▶ EXERCISE DETAILS:
Nothing in the listing should differ in your copy; retype it all exactly.

▶ INFORMATION PROVIDED:

Simulation summary

crystal; symmetry; case; expt.; method; remark; result
Zn₂AgTlTe₄; I4̄2m, tetragonal; -; -; r²SCAN+rVV10; -; net magnetization 0.0 μB per atom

▶ OUTPUT BELOW:
Simulation summary

crystal; symmetry; case; expt.; method; remark; result
Zn₂AgTlTe₄; I4̄2m, tetragonal; -; -; r²SCAN+rVV10; -; net magnetization 0.0 μB per atom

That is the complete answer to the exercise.